Task directions:
The required result is an exact copy of the lines beginning at the line that contains "0.399 states/eV per atom." and ending at the last line of the material below.

Input for this task:

HSE03 run on tetragonal Hf1 Pd1 Zn4 [P4/mmm, No. 123], neutral Pd-on-Zn antisite (13-fold site), simulation box of 24 atoms finished: density of states within about 0.4 eV of the Fermi level = 0.414 states/eV per atom
DFT-HSE06 run on ScAgSe2 [P-421m] finished: theoretical widest gap near the Fermi level = 1.400 eV, theoretical gap between filled and empty levels = 1.400 eV
DFT-HSE06 run on tetragonal Ge1 Ir3 (101) [I4/mcm, No. 140], film thickness 8.8 Å finished: theoretical band gap = 0.00 eV
DFT-HSE06 run on trigonal Ag3 Au1 In2 [P3m1, No. 156], Mg at the Ag position (site 4 of 6), 1 out of 24 finished: substitution energy = -0.40 eV
AM05 run on tetragonal Ge1 Pb4 Te5 (110) [I4, No. 79], film thickness 14.2 Å finished: ionization energy = 4.38 eV
DFT-r2SCAN run on tetragonal B4 Ni1 Y1 [I4/mmm, No. 139] finished: density of states within about 0.4 eV of the Fermi level = 0.251 states/eV per atom
DFT-r2SCAN run on MnFeHfSi2 [I-4m2] finished: density of states within about 0.4 eV of the Fermi level = 0.414 states/eV per atom, spin polarisation near the Fermi level = 15.45 %, largest spin moment on one atom = 2.774 μB
DFT-PBEsol run on tetragonal Co8 Ga1 [I4/mmm, No. 139] finished: lattice constant a = 7.417 Å, lattice constant c = 3.486 Å, density = 9.370 g/cm³, mean distance to the nearest neighbour = 2.398 Å, shortest distance between two atoms = 2.377 Å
| crystal | symmetry | functional | calculated Eg (direct) [eV] | calculated fundamental gap including spin–orbit effects [eV] |
|---|---|---|---|---|
| Sr3Bi2Se6 | R-3m | r2SCAN+rVV10 | 0.96 | 0.39 |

formula  space group  case  experiment  theory  calculated energy gap [eV]
ordered GaTe₀.₅Se₀.₅  P-6m2, hexagonal  -  GaTe0.5Se0.5 (alloy, monoclinic, C2/m): band gap = 1.8 eV (nanostructure, photoluminescence)  GW (G0W0 from PBE)  0.84
TaScGe₄  F222, orthorhombic  (110)-oriented surface, film thickness 4.5 Å  -  GGA-PBE  0.00
MoTiSr₂BaO₈  R3m, rhombohedral  -  -  HSE  4.31
NiRuGe₂  P2₁/m, monoclinic  -  -  GGA-PBEsol  0.00
CsCl-type CoSi  -  (110)-oriented surface, film thickness 9.7 Å  -  vdW-DF  0.00
Sn₄ZrHf₃S₁₆  P2/m, monoclinic  -  -  rSCAN  0.71
alpha-AlLiSi₂O₆  -  -  -  HSE06@PBE  7.44
ZnMg₂O₃  P-3m1, trigonal  (10-10)-oriented surface, film thickness 7.7 Å  -  GGA-PBEsol  0.00
Fe₈S₄TeSe₃  -  sheet  -  WC  0.00
GaSbP₆  R3m, rhombohedral  (11-20)-oriented surface, film thickness 18.2 Å  -  r²SCAN  0.00
CdI2-type MgI₂  -  -  -  HSE06+D3(BJ)  4.45
Mg4Te3Se  P-43m  -  -  GGA-PBE  2.08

Hf₅Ru₆Sn [Immm], Sc at the Hf position (Sc_Hf) (site 2 of 3), doped with 5% scandium by DFT-r2SCAN -> electronic density of states near the Fermi level (within about 0.4 eV) 0.138 states/eV per atom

Calculations on Rh3Ru5 (I-4m2) with r²SCAN yield a density of 12.39 g cm⁻³, an average nearest-neighbor distance ⟨dNN⟩ of 2.657 Å, a lattice parameter a of 3.794 Å, a lattice parameter c of 15.16 Å and an average Ru-site bond length (12 nearest neighbors) of 2.681 Å.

Computed values

We ran HSE06-D3(BJ)//r2SCAN+rVV10 on the reaction C4H10O3P* + H* → BuPO3H2 at a full inhibitor layer of butylphosphonic acid (bound by BuPO3H2 + OH* → PC4H10O3* + H2O; 0.7 per nm²) on methylated amorphous SiO2 as a model for SiOCH, with 2.8 Si–CH3 nm⁻² and 1.4 OH nm⁻² (1.45 nm² cell) (remark: r2SCAN+rVV10 missed its lab check on layers' densities and losses; a lower path may exist; one patch of a glass that a learned potential made; the products lie above the transition state; the saddle may be that of another motion; the slab may have a lower form) and found that its activation barrier is 1.35 eV.
We ran rev-vdW-DF2//r2SCAN+rVV10 on the etch step (*Ge)(*Si)(*SiF)SiF + HF(g) → (*Ge)(*Si)SiF2 + *SiHF (HF breaking the Si-Si dimer bond; Ge in place of one of the site's Si neighbours) on Si(100)-(2×1) surface with every surface dimer terminated by one F per atom (1.18 nm² cell) (remark: r2SCAN+rVV10 missed its lab check on barriers) and found that its activation barrier (from the adsorbed state) is 1.46 eV, its transition-state energy (relative to the separated reactants) is 1.13 eV and its reverse barrier is 2.60 eV.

Q: What does optB86b-vdW give for trigonal ordered Hf0.5Ti0.5Te2 [P-3m1, #164]?
A: The density of states within about 0.4 eV of the Fermi level is 0.399 states/eV per atom.

Q: What does DFT-LDA give for orthorhombic nickel monoboride (NiB) [Cmcm, #63]?
A: The density of states within about 0.4 eV of the Fermi level is 0.309 states/eV per atom.

Q: What does DFT (PBE) give for molybdenum replacing tantalum in trigonal TaNbC [P3m1, #156] (sublattice concentration 1/9)?
A: The density of states within about 0.4 eV of the Fermi level is 0.383 states/eV per atom.

Q: What does DFT (PBE) give for trigonal HfTaNbC3 [P3m1, #156]?
A: The density of states within about 0.4 eV of the Fermi level is 0.292 states/eV per atom.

{"formula": "an extra Mo atom in phosphosilicate glass with one P to eight Si", "case": "charge +1, Fermi level at mid-gap, mean over cells' lowest sites", "xc": "DD-PBE0 on r2SCAN geometries", "remark": "not checked against measurements; the glass is a bond-switching model; this method may prefer other sites", "insertion energy relative to an isolated Mo atom [eV]": -1.90}
{"formula": "Al_i in amorphous ZrO2", "case": "defect charge +3, E_F at mid-gap, mean over cells (lowest-energy site in each)", "xc": "PBEsol on r2SCAN geometries", "remark": "not checked against measurements; a learned potential made the glass", "E_sol (ref. bulk Al) [eV]": -4.08, "insertion energy relative to an isolated Al atom [eV]": -7.89}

Completed task:
A: The density of states within about 0.4 eV of the Fermi level is 0.399 states/eV per atom.

Q: What does DFT-LDA give for orthorhombic nickel monoboride (NiB) [Cmcm, #63]?
A: The density of states within about 0.4 eV of the Fermi level is 0.309 states/eV per atom.

Q: What does DFT (PBE) give for molybdenum replacing tantalum in trigonal TaNbC [P3m1, #156] (sublattice concentration 1/9)?
A: The density of states within about 0.4 eV of the Fermi level is 0.383 states/eV per atom.

Q: What does DFT (PBE) give for trigonal HfTaNbC3 [P3m1, #156]?
A: The density of states within about 0.4 eV of the Fermi level is 0.292 states/eV per atom.

{"formula": "an extra Mo atom in phosphosilicate glass with one P to eight Si", "case": "charge +1, Fermi level at mid-gap, mean over cells' lowest sites", "xc": "DD-PBE0 on r2SCAN geometries", "remark": "not checked against measurements; the glass is a bond-switching model; this method may prefer other sites", "insertion energy relative to an isolated Mo atom [eV]": -1.90}
{"formula": "Al_i in amorphous ZrO2", "case": "defect charge +3, E_F at mid-gap, mean over cells (lowest-energy site in each)", "xc": "PBEsol on r2SCAN geometries", "remark": "not checked against measurements; a learned potential made the glass", "E_sol (ref. bulk Al) [eV]": -4.08, "insertion energy relative to an isolated Al atom [eV]": -7.89}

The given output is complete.